» **Your task**: Your reply should consist of the listing, copied exactly.

» **Dataset extract**:
____________________

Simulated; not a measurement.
{"formula": "Sc2Ni9Cu", "space_group": "P4/mmm", "property": "Bader charges", "method": {"name": "r²SCAN, with Bader's analysis of the density", "program": "our DFT code", "known_error": "In our tests on over 100 crystals, our DFT code's and VASP's mean charges of an element differed by 0.01 e in the median, and by about 0.3 e at most, in perchlorates, where our DFT code's match a calculation with all the electrons."}, "notes": ["Sites are numbered by element in the order of the structure's list, and are given only where an element's atoms differ by 0.05 e or more.", "A Bader charge is not an oxidation state: in a salt it's usually smaller, and in an alloy it also counts how the atoms share the space.", "Our own script averages the atoms' charges, and gives any maximum of the density on a bond between two like atoms of a non-metal or metalloid to those atoms.", "Electrons between the atoms, as in an electride, count as an atom's unless the density has a maximum there.", "The remaining notes are on the crystal's structure and ground state.", "r²SCAN can give a metal moments that are too large, or that the real one lacks, and can choose the wrong order."], "structure": {"cell": {"a": 3.632, "c": 10.775}, "sites": [["Sc", "2g", 0, 0, 0.3273], ["Ni", "1c", 0.5, 0.5, 0], ["Ni", "2e", 0, 0.5, 0.5], ["Ni", "2h", 0.5, 0.5, 0.3288], ["Ni", "4i", 0, 0.5, 0.1543], ["Cu", "1a", 0, 0, 0]], "relaxed_in": "r²SCAN", "starting_structure": "a calculated one from the Alexandria database"}, "values": {"mean_charges_e": {"Sc": 1.5, "Ni": -0.34, "Cu": 0.02}, "charges_of_unlike_sites_e": {"Ni1": -0.03, "Ni2": -0.49, "Ni3": -0.5, "Ni4": -0.25}, "mean_basin_volumes_Å3": {"Sc": 9.2, "Ni": 12.6, "Cu": 10.8}}, "ground_state": {"method": "r²SCAN", "program": "our DFT code", "energy_above_hull_meV_per_atom": 67, "magnetic_order": "ferromagnetic"}, "run_times": {"this_property": ["Our DFT code, r²SCAN single point with Bader charges (12 atoms, 588 k-points, spin-polarised): 39 s on 16 vCPUs (AMD EPYC)."]}}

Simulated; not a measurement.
{"formula": "TlNb(AsO4)2", "space_group": "P-3m1", "property": "spin–orbit splittings at the band edges", "method": {"name": "r²SCAN with spin–orbit coupling", "program": "dft", "known_error": "In our tests on 11 semiconductors with no atom heavier than tellurium, r²SCAN's split-off energies were typically 5% under the measured ones (in Carrier and Wei, arXiv:cond-mat/0403409), while its gaps are usually too narrow, and its spin splittings have had only one test against measurement (Sakano et al., arXiv:1205.3005)."}, "notes": ["The bands, and so the gap, were made self-consistent with spin–orbit coupling, with no atom moved.", "The crystal has an inversion, which with time reversal keeps every level twofold, so no band's spins are split.", "The remaining notes are on the crystal's structure and ground state.", "In a wide-gap oxide of Ti, V, Nb, Ta, Mo or W, the gap in r²SCAN is typically 0 to 15% below the measured edge of absorption, by our tests."], "values": {"r²SCAN_gap_without_the_coupling_eV": 3.01, "r²SCAN_gap_with_the_coupling_eV": 3.0, "valence_top_at": "L", "conduction_bottom_at": "A", "valence_spin_splitting_meV": 0, "valence_spin_splitting_coefficient_α_eV_Å": 0, "conduction_spin_splitting_meV": 0, "conduction_spin_splitting_coefficient_α_eV_Å": 0}, "structure": {"cell": {"a": 5.431, "c": 7.982}, "sites": [["Tl", "1a", 0, 0, 0], ["Nb", "1b", 0, 0, 0.5], ["As", "2d", "1/3", "2/3", 0.2698], ["O", "2d", "1/3", "2/3", 0.0663], ["O", "6i", 0.1675, 0.8325, 0.3547]], "relaxed_in": "r²SCAN", "starting_structure": "a calculated one from the Alexandria database"}, "ground_state": {"method": "r²SCAN", "program": "dft", "energy_above_hull_meV_per_atom": 38, "magnetic_order": "none"}, "notes_on_the_results": {"notes": ["Without the coupling, neither edge is a threefold level that lies clear of the other bands, so no split-off energy is given."]}, "run_times": {"this_property": ["r²SCAN+SOC single point with band energies (12 atoms, 75 k-points, with a search for the band edges over many further k-points): 8 s on 16 vCPUs (Intel Xeon)."]}}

____________________

» **Output for this exercise**:
Simulated; not a measurement.
{"formula": "Sc2Ni9Cu", "space_group": "P4/mmm", "property": "Bader charges", "method": {"name": "r²SCAN, with Bader's analysis of the density", "program": "our DFT code", "known_error": "In our tests on over 100 crystals, our DFT code's and VASP's mean charges of an element differed by 0.01 e in the median, and by about 0.3 e at most, in perchlorates, where our DFT code's match a calculation with all the electrons."}, "notes": ["Sites are numbered by element in the order of the structure's list, and are given only where an element's atoms differ by 0.05 e or more.", "A Bader charge is not an oxidation state: in a salt it's usually smaller, and in an alloy it also counts how the atoms share the space.", "Our own script averages the atoms' charges, and gives any maximum of the density on a bond between two like atoms of a non-metal or metalloid to those atoms.", "Electrons between the atoms, as in an electride, count as an atom's unless the density has a maximum there.", "The remaining notes are on the crystal's structure and ground state.", "r²SCAN can give a metal moments that are too large, or that the real one lacks, and can choose the wrong order."], "structure": {"cell": {"a": 3.632, "c": 10.775}, "sites": [["Sc", "2g", 0, 0, 0.3273], ["Ni", "1c", 0.5, 0.5, 0], ["Ni", "2e", 0, 0.5, 0.5], ["Ni", "2h", 0.5, 0.5, 0.3288], ["Ni", "4i", 0, 0.5, 0.1543], ["Cu", "1a", 0, 0, 0]], "relaxed_in": "r²SCAN", "starting_structure": "a calculated one from the Alexandria database"}, "values": {"mean_charges_e": {"Sc": 1.5, "Ni": -0.34, "Cu": 0.02}, "charges_of_unlike_sites_e": {"Ni1": -0.03, "Ni2": -0.49, "Ni3": -0.5, "Ni4": -0.25}, "mean_basin_volumes_Å3": {"Sc": 9.2, "Ni": 12.6, "Cu": 10.8}}, "ground_state": {"method": "r²SCAN", "program": "our DFT code", "energy_above_hull_meV_per_atom": 67, "magnetic_order": "ferromagnetic"}, "run_times": {"this_property": ["Our DFT code, r²SCAN single point with Bader charges (12 atoms, 588 k-points, spin-polarised): 39 s on 16 vCPUs (AMD EPYC)."]}}

Simulated; not a measurement.
{"formula": "TlNb(AsO4)2", "space_group": "P-3m1", "property": "spin–orbit splittings at the band edges", "method": {"name": "r²SCAN with spin–orbit coupling", "program": "dft", "known_error": "In our tests on 11 semiconductors with no atom heavier than tellurium, r²SCAN's split-off energies were typically 5% under the measured ones (in Carrier and Wei, arXiv:cond-mat/0403409), while its gaps are usually too narrow, and its spin splittings have had only one test against measurement (Sakano et al., arXiv:1205.3005)."}, "notes": ["The bands, and so the gap, were made self-consistent with spin–orbit coupling, with no atom moved.", "The crystal has an inversion, which with time reversal keeps every level twofold, so no band's spins are split.", "The remaining notes are on the crystal's structure and ground state.", "In a wide-gap oxide of Ti, V, Nb, Ta, Mo or W, the gap in r²SCAN is typically 0 to 15% below the measured edge of absorption, by our tests."], "values": {"r²SCAN_gap_without_the_coupling_eV": 3.01, "r²SCAN_gap_with_the_coupling_eV": 3.0, "valence_top_at": "L", "conduction_bottom_at": "A", "valence_spin_splitting_meV": 0, "valence_spin_splitting_coefficient_α_eV_Å": 0, "conduction_spin_splitting_meV": 0, "conduction_spin_splitting_coefficient_α_eV_Å": 0}, "structure": {"cell": {"a": 5.431, "c": 7.982}, "sites": [["Tl", "1a", 0, 0, 0], ["Nb", "1b", 0, 0, 0.5], ["As", "2d", "1/3", "2/3", 0.2698], ["O", "2d", "1/3", "2/3", 0.0663], ["O", "6i", 0.1675, 0.8325, 0.3547]], "relaxed_in": "r²SCAN", "starting_structure": "a calculated one from the Alexandria database"}, "ground_state": {"method": "r²SCAN", "program": "dft", "energy_above_hull_meV_per_atom": 38, "magnetic_order": "none"}, "notes_on_the_results": {"notes": ["Without the coupling, neither edge is a threefold level that lies clear of the other bands, so no split-off energy is given."]}, "run_times": {"this_property": ["r²SCAN+SOC single point with band energies (12 atoms, 75 k-points, with a search for the band edges over many further k-points): 8 s on 16 vCPUs (Intel Xeon)."]}}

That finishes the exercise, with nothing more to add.